When making the decision whether to carry your own hydration, two factors play a huge role: length of course and temperature. Most events will have more than one water station on course; however, more and more people are opting to carry additional hydration. One of the reasons is that even the shorter distance 5K courses can take over 60-90 minutes to complete, especially if there is mountainous terrain involved. On any race over eight miles, it is recommended to carry some water as well as a few gel packets. Below are three of the most popular options for race day:
The lightest of the options is the hydration belt. Most hydration belts offer space for two to four small 10-ounce water bottles. Benefits of the small hydration belts are that they tend to be lightweight, do not add any weight to the shoulders and can be refilled easily and quickly at aid stations. Most belts have an additional pocket or two for a bar or gel to help refuel on the trail. In addition, they will not weigh you down when they get wet.
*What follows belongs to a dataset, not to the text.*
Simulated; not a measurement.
{"formula": "La2Ir4AuGe3", "space_group": "P-4m2", "property": "relaxed structure and formation energy", "method": {"name": "r²SCAN", "program": "our DFT code", "known_error": "On alloys and other crystals with few anions or none in our tests, it missed measured formation enthalpies by 0.05 eV per atom and volumes by 1.5% on average. Its competing phases and elements may have used any of our builds. Put on one zero, their energies agreed within 0.13 meV per atom in nine of ten, but about one magnetic run in fifty ended in another state."}, "notes": ["A learned potential took the relaxation's first steps, and DFT finished it. No distortion of lower symmetry was looked for, except any that an order of spins or orbitals brings, so the crystal may be unstable against one.", "The values with spin–orbit coupling rest on a further run, with no atom moved. All the others leave it out. In our tests on six compounds, our DFT code and VASP differed by 0.01 eV per atom on average in the coupling's effect on the formation energy.", "The hull is built from a list of measured and predicted phases of these elements, in the same method. Most of those were relaxed by a learned potential and then loosely by DFT, which in a few left the potential's cell as it was.", "In our tests the cohesive energies of 22 transition metals missed by 0.4 eV per atom on average, and a compound carries its elements' errors in proportion.", "The states at the Fermi level are averaged over about 0.1 eV.", "A label such as Ir1 counts that element's sites, in the structure's order.", "The formation energy is relative to double hcp La, fcc Ir, fcc Au and diamond Ge.", "Our list of phases has no other structure of this formula, so none was compared."], "structure": {"cell": {"a": 4.249, "c": 10.599}, "sites": [["La", "2g", 0, 0.5, 0.2525], ["Ir", "1a", 0, 0, 0], ["Ir", "1b", 0.5, 0.5, 0], ["Ir", "2g", 0, 0.5, 0.6478], ["Au", "1c", 0.5, 0.5, 0.5], ["Ge", "1d", 0, 0, 0.5], ["Ge", "2g", 0, 0.5, 0.8766]], "relaxed_in": "r²SCAN", "before_relaxation": {"source": "a calculated one from the Alexandria database", "space_group": "P-4m2", "cell": {"a": 4.255, "c": 10.778}, "sites": [["La", "2g", 0, 0.5, 0.2518], ["Ir", "1a", 0, 0, 0], ["Ir", "1b", 0.5, 0.5, 0], ["Ir", "2g", 0, 0.5, 0.6499], ["Au", "1c", 0.5, 0.5, 0.5], ["Ge", "1d", 0, 0, 0.5], ["Ge", "2g", 0, 0.5, 0.8766]]}}, "values": {"formation_energy_eV_per_atom": -0.723, "energy_above_hull_meV_per_atom": 81, "cohesive_energy_eV_per_atom": 5.87, "band_gap_eV": 0.0, "states_at_fermi_level_per_eV_per_atom": 0.48, "unenhanced_sommerfeld_coefficient_mJ_per_K2_per_mol_of_atoms": 1.14, "density_g_per_cm3": 12.68, "volume_Å3_per_atom": 19.14, "magnetic_order": "none", "formation_energy_with_spin_orbit_eV_per_atom": -0.713, "band_gap_with_spin_orbit_eV": 0.0, "states_at_fermi_level_with_spin_orbit_per_eV_per_atom": 0.5, "dimensions_of_bonding": 3, "is_polar": false, "nearest_neighbours_Å": {"Ir–Ge": 2.43, "Ir–Au": 2.64, "La–Ir": 3.19}, "neighbours": {"La": "8 Ir (4 at 3.19 and 4 at 3.42 Å), 6 Ge (4 at 3.30 and 2 at 3.38 Å) and 2 Au at 3.38 Å [1 more Ge at 3.98 Å]", "Ir1 and Ir2": "4 Ge at 2.49 Å, 4 Ir at 3.00 Å and 4 La at 3.42 Å", "Ir3": "3 Ge (1 at 2.43 and 2 at 2.64 Å), 2 Au at 2.64 Å and 4 La at 3.19 Å", "Au": "4 Ir at 2.64 Å, 4 Ge at 3.00 Å and 4 La at 3.38 Å [distorted cuboctahedron]", "Ge1": "4 Ir at 2.64 Å, 4 Au at 3.00 Å and 4 La at 3.38 Å [distorted cuboctahedron]", "Ge2": "5 Ir (1 at 2.43 and 4 at 2.49 Å) and 4 La at 3.30 Å"}, "shortest_distances_of_other_pairs_Å": {"Ge–Ge": 3.98}, "lowest_mixture_of_other_formulas": [{"formula": "LaIr2Ge2", "space_group": "P4/nmm", "share_of_atoms": 0.424, "formation_energy_eV_per_atom": -0.869, "structure_is_from": "the Materials Project"}, {"formula": "LaIr2Ge", "space_group": "I4_1/amd", "share_of_atoms": 0.229, "formation_energy_eV_per_atom": -0.871, "structure_is_by_analogy": true}, {"formula": "La5Ir19Ge12", "space_group": "P-62m", "share_of_atoms": 0.22, "formation_energy_eV_per_atom": -0.664, "structure_is_by_analogy": true}, {"formula": "La14Au51", "space_group": "P-6", "share_of_atoms": 0.128, "formation_energy_eV_per_atom": -0.712, "structure_is_from": "the Materials Project"}], "energy_above_that_mixture_meV_per_atom": 81}, "notes_on_the_results": {"notes": ["No lower state came from starting with parallel or opposed spins."]}, "run_times": {"relaxation_and_ground_state": ["The learned potential PET-MAD, first guess at the structure, which DFT may not use (10 atoms): 15 s on 4 vCPUs (Intel Xeon).", "Our DFT code, r²SCAN single point, 8 runs (10 atoms): from 8 s (196 k-points, light settings) to 42 s (196 k-points, spin-polarised, light settings) on 4 vCPUs (AMD EPYC), summing to 2.5 min.", "Our DFT code, r²SCAN single point, 4 runs (20 atoms, spin-polarised, light settings): from 20 s (98 k-points) to 34 s (108 k-points) on 16 vCPUs (AMD EPYC), summing to 1.8 min.", "Our DFT code, r²SCAN relaxation (10 atoms, 196 k-points, 5 steps): 36 s on 4 vCPUs (AMD EPYC).", "Our DFT code, r²SCAN single point with band energies (10 atoms, 256 k-points, bands at 115 k-points): 16 s on 16 vCPUs (AMD EPYC).", "Our DFT code, r²SCAN single point with density of states (10 atoms, 147 k-points, 1,176-point k-mesh for the density of states): 13 s on 16 vCPUs (AMD EPYC).", "Our DFT code, r²SCAN+SOC single point with density of states (10 atoms, 147 k-points, 1,176-point k-mesh for the density of states): 36 s on 16 vCPUs (AMD EPYC).", "Together these used 59 vCPU-minutes."]}}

In terms of drawback, they can be cumbersome going through obstacles, especially those obstacles where rolling and crawling through narrow pipes or trenches is required. In addition, the risk of losing a bottle during a swimming obstacle or barbed wire is high, unless you modify it as I have pictured.
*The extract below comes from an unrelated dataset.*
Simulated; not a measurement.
{"formula": "ZrIn", "space_group": "I4_1/amd", "property": "relaxed structure and formation energy", "method": {"name": "r²SCAN", "program": "dft", "known_error": "On alloys and other crystals with few anions or none in our tests, it missed measured formation enthalpies by 0.05 eV per atom and volumes by 1.5% on average. Its competing phases and elements may have used any of our builds. Put on one zero, their energies agreed within 0.13 meV per atom in nine of ten, but about one magnetic run in fifty ended in another state."}, "notes": ["A learned potential took the relaxation's first steps, and DFT finished it. No distortion of lower symmetry was looked for, except any that an order of spins or orbitals brings, so the crystal may be unstable against one.", "The hull is built from a list of measured and predicted phases of these elements, in the same method. Most of those were relaxed by a learned potential and then loosely by DFT, which in a few left the potential's cell as it was.", "In our tests the cohesive energies of 22 transition metals missed by 0.4 eV per atom on average, and a compound carries its elements' errors in proportion.", "The states at the Fermi level are averaged over about 0.1 eV.", "The formation energy is relative to ω-Zr (lower in r²SCAN than its usual form) and tetragonal In."], "values": {"formation_energy_eV_per_atom": -0.392, "energy_above_hull_meV_per_atom": 43, "cohesive_energy_eV_per_atom": 4.44, "band_gap_eV": 0.0, "states_at_fermi_level_per_eV_per_atom": 0.4, "unenhanced_sommerfeld_coefficient_mJ_per_K2_per_mol_of_atoms": 0.94, "density_g_per_cm3": 7.61, "volume_Å3_per_atom": 22.47, "magnetic_order": "none", "dimensions_of_bonding": 3, "is_polar": false, "nearest_neighbours_Å": {"Zr–In": 3.01}, "neighbours": {"Zr": "8 In (4 at 3.01 and 4 at 3.27 Å) and 4 Zr at 3.27 Å [cuboctahedron]", "In": "8 Zr (4 at 3.01 and 4 at 3.27 Å) and 4 In at 3.27 Å [cuboctahedron]"}, "lowest_mixture_of_other_formulas": [{"formula": "Zr2In3", "space_group": "P4/m", "share_of_atoms": 0.556, "formation_energy_eV_per_atom": -0.42, "structure_is_from": "Alexandria"}, {"formula": "Zr5In3", "space_group": "I4/mcm", "share_of_atoms": 0.444, "formation_energy_eV_per_atom": -0.375, "structure_is_by_analogy": true}], "energy_above_that_mixture_meV_per_atom": 8}, "structure": {"origin_choice": 2, "cell": {"a": 4.256, "c": 9.925}, "sites": [["Zr", "4a", 0, 0.75, 0.125], ["In", "4b", 0, 0.25, 0.375]], "relaxed_in": "r²SCAN", "before_relaxation": {"source": "a calculated one from the Alexandria database", "space_group": "I4_1/amd", "origin_choice": 2, "cell": {"a": 4.275, "c": 9.927}, "sites": [["Zr", "4a", 0, 0.75, 0.125], ["In", "4b", 0, 0.25, 0.375]]}}, "notes_on_the_results": {"notes": ["The crystal lies 43 meV per atom above another structure of this formula, one from the Materials Project in space group P4/mmm. That structure has a formation energy of −0.434 eV per atom and 21.9 Å³ per atom, and is listed with 2 atoms in its primitive cell. On its own mesh of k-points, that structure's gap is zero in r²SCAN.", "No lower state came from starting with parallel or opposed spins."]}, "run_times": {"relaxation_and_ground_state": ["The learned potential PET-MAD, first guess at the structure, which DFT may not use (4 atoms): 9 s on 4 vCPUs (AMD EPYC).", "r²SCAN single point, 10 runs: from 4 s (4 atoms, 400 k-points, light settings) to 12 s (8 atoms, 196 k-points, spin-polarised, light settings) on 4 vCPUs (AMD EPYC), summing to 69 s.", "r²SCAN single point, 3 runs (8 atoms, spin-polarised, light settings): from 7 s to 8 s (both of those: 256 k-points) on 16 vCPUs (AMD EPYC), summing to 22 s.", "r²SCAN relaxation (4 atoms, 400 k-points, 5 steps): 11 s on 4 vCPUs (AMD EPYC).", "r²SCAN relaxation (4 atoms, 3,087 k-points, 5 steps): 13 s on 16 vCPUs (AMD EPYC).", "r²SCAN single point with band energies (4 atoms, 512 k-points, bands at 210 k-points): 10 s on 4 vCPUs (AMD EPYC).", "Together these used 16 vCPU-minutes."]}}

A popular model is the Nathan Hydration – Trail Mix Belt available for about $30 to $45, depending on the model. For longer races where aid stations are spread out, a hydration belt with larger bottles can be used.
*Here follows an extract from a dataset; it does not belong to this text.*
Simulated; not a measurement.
{"formula": "Sr3Sc2O5Cl2", "space_group": "I4/mmm", "property": "relaxed structure and formation energy", "method": {"name": "r²SCAN", "program": "dft", "known_error": "On oxides and halides in our tests, it missed measured formation enthalpies by 0.07 eV per atom and volumes by 1% on average. Its competing phases and elements may have used any of our builds. Put on one zero, their energies agreed within 0.13 meV per atom in nine of ten, but about one magnetic run in fifty ended in another state."}, "notes": ["A learned potential took the relaxation's first steps, and DFT finished it. No distortion of lower symmetry was looked for, except any that an order of spins or orbitals brings, so the crystal may be unstable against one.", "The hull is built from a list of measured and predicted phases of these elements, in the same method. Most of those were relaxed by a learned potential and then loosely by DFT, which in a few left the potential's cell as it was.", "In our tests the cohesive energies of 22 transition metals missed by 0.4 eV per atom on average, and a compound carries its elements' errors in proportion.", "A label such as Sr1 counts that element's sites, in the structure's order.", "Our list of phases has no other structure of this formula, so none was compared.", "The gap in r²SCAN is typically 20 to 30% too narrow, by our tests."], "values": {"formation_energy_eV_per_atom": -3.367, "energy_above_hull_meV_per_atom": 0, "cohesive_energy_eV_per_atom": 5.89, "band_gap_eV": 4.6, "gap_is_direct": false, "least_direct_gap_eV": 4.86, "density_g_per_cm3": 4.19, "volume_Å3_per_atom": 16.63, "magnetic_order": "none", "dimensions_of_bonding": 3, "is_polar": false, "nearest_neighbours_Å": {"Sc–O": 1.97, "Sr–O": 2.55, "Sc–Cl": 2.88}, "neighbours": {"Sr1": "12 O (4 at 2.91 and 8 at 3.03 Å) [SrO₁₂ cuboctahedron]", "Sr2": "4 O at 2.55 Å and 5 Cl (4 at 3.11 and 1 at 3.22 Å)", "Sc": "5 O (1 at 1.97 and 4 at 2.07 Å) and 1 Cl at 2.88 Å [ScO₅Cl octahedron, uneven bonds, angles 83 to 97°]", "O1": "2 Sc at 1.97 Å (180° apart) and 4 Sr at 2.91 Å", "O2": "2 Sc at 2.07 Å (166° apart) and 4 Sr (2 at 2.55 and 2 at 3.03 Å)", "Cl": "1 Sc at 2.88 Å and 5 Sr (4 at 3.11 and 1 at 3.22 Å)"}, "shortest_distances_of_other_pairs_Å": {"Sr–Sc": 3.41, "Sr–Sr": 3.75, "Sc–Sc": 3.94}, "lowest_mixture_of_other_formulas": [{"formula": "Sr2ScO3Cl", "space_group": "P4/nmm", "share_of_atoms": 0.467, "formation_energy_eV_per_atom": -3.325, "structure_is_from": "OQMD"}, {"formula": "SrSc2O4", "space_group": "Pnma", "share_of_atoms": 0.35, "formation_energy_eV_per_atom": -3.647, "structure_is_from": "the Materials Project"}, {"formula": "Sr4OCl6", "space_group": "P6_3mc", "share_of_atoms": 0.183, "formation_energy_eV_per_atom": -2.928, "structure_is_from": "the Materials Project"}], "energy_above_that_mixture_meV_per_atom": -2}, "structure": {"cell": {"a": 4.109, "c": 23.638}, "sites": [["Sr", "2a", 0, 0, 0], ["Sr", "4e", 0, 0, 0.1585], ["Sc", "4e", 0, 0, 0.4167], ["O", "2b", 0, 0, 0.5], ["O", "8g", 0, 0.5, 0.0942], ["Cl", "4e", 0, 0, 0.2948]], "relaxed_in": "r²SCAN", "before_relaxation": {"source": "a calculated one, made by putting other elements into a structure from the Materials Project or the Crystallography Open Database and relaxing it with the learned potential PET-OMat", "space_group": "I4/mmm", "cell": {"a": 4.144, "c": 23.889}, "sites": [["Sr", "2a", 0, 0, 0], ["Sr", "4e", 0, 0, 0.1581], ["Sc", "4e", 0, 0, 0.4169], ["O", "2b", 0, 0, 0.5], ["O", "8g", 0, 0.5, 0.0941], ["Cl", "4e", 0, 0, 0.2954]]}}, "notes_on_the_results": {"notes": ["Through its 12 O, Sr1 shares faces with 6 Sr and 8 Sc, and corners with 12 Sr. Through its 4 O and 5 Cl, Sr2 shares faces with 5 Sr and 4 Sc, edges with 4 Sr, and corners with 8 Sr and 1 Sc. Through its 5 O and 1 Cl, Sc shares faces with 8 Sr, and corners with 1 Sr and 5 Sc (Sc–O–Sc 166 to 180°).", "The formation energy is relative to fcc Sr (ferromagnetic in r²SCAN, unlike the real metal; the moments lower that metal by about 8 meV per Sr atom), hcp Sc (ferromagnetic in r²SCAN, unlike the real metal; the moments lower that metal by about 40 meV per Sc atom), O₂ molecules and Cl₂ molecules.", "No moments survive from a start with parallel spins.", "The band gap is indirect, from the zone-boundary point k = (0.5, 0.5, 0.5) to Γ. The least direct gap lies at Γ. Here k is in the reciprocal axes of the conventional cell."]}, "run_times": {"relaxation_and_ground_state": ["The learned potential PET-MAD, first guess at the structure, which DFT may not use (12 atoms): 16 s on 4 vCPUs (AMD EPYC).", "r²SCAN single point, 2 runs (12 atoms): 5 s (49 k-points, spin-polarised) and 6 s (243 k-points) on 4 vCPUs (AMD EPYC).", "r²SCAN relaxation (12 atoms, 49 k-points, 5 steps): 9 s on 4 vCPUs (AMD EPYC).", "r²SCAN single point with band energies, 2 runs (12 atoms, 49 k-points): 7 s (bands at 45 k-points) and 11 s (bands at 11 k-points) on 4 vCPUs.", "Together these used 3.6 vCPU-minutes."]}}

The hydration pack, or as many call it a Camelbak (this is one brand), includes a hydration bladder that stores a larger quantity of water. Many prefer the hydration pack, especially for longer races such as the Spartan Race – Beasts or Tough Mudders that can last three to six or more hours. These packs not only have space for a one to three liter bladder, but there is also more room for snacks and a spot to stash a layer or two.
The downside of a pack is that once it gets wet, it can be heavy and cumbersome while swimming obstacles and moving through barbed wire. A good test for a hydration pack is fill it with what is needed then submerge it in muddy water to find out just how much it will weigh on race day. Additionally, refilling the bladder will take time during a race and be more difficult than bottles. However, you should be able to carry everything you need and bypass the stations all together. A great pack that is easier to refill on the run is the Inov-8 Race Pro 10 available for about $150.00 or the Inov-8 Race Pro Extreme 4 available for about $170.00.
The hydration vest is a hybrid of a hydration pack. It is a vest that allows you to carry water, either in bottle or bladder form, without the bulk of a full pack. Most vests have a few small pockets to stash a few snacks. Most vests are lightweight and can carry bladders from one to three liters in size. Vests have been one of the most popular options in trail running for years but have yet to really catch on in obstacle course racing and mud runs among the masses. Vests are often the lowest profile options for racers, and allow a racer access to the essentials.
One of the downfalls to the vest is a result of it being so lightweight. A vest can be easily snagged on a barbed wire, and as with hydration packs, can be more challenging if you need to refill on the run. However, as more and more catch onto vests, no doubt their popularity will grow. An inexpensive and light vest is the Mountain Hardwear Fluid Race Vest, which can be picked up for about $60.
As with everything, be sure to test your equipment prior to race day. Depending on the race, the option you choose would be completely different. I have participated in races with all of the options listed above, depending on the race, distance, weather and how I am feeling that day. Whichever hydration system you use, make sure it works for you! Test several products out and find the one that fits, and you will be comfortable with on race day.
The choice to carry hydration can make the difference between a great race and well…a not so great race. Use your judgment. If it’s hot, opt for hydration. No one ever finished a hot race wishing that hadn’t brought something extra.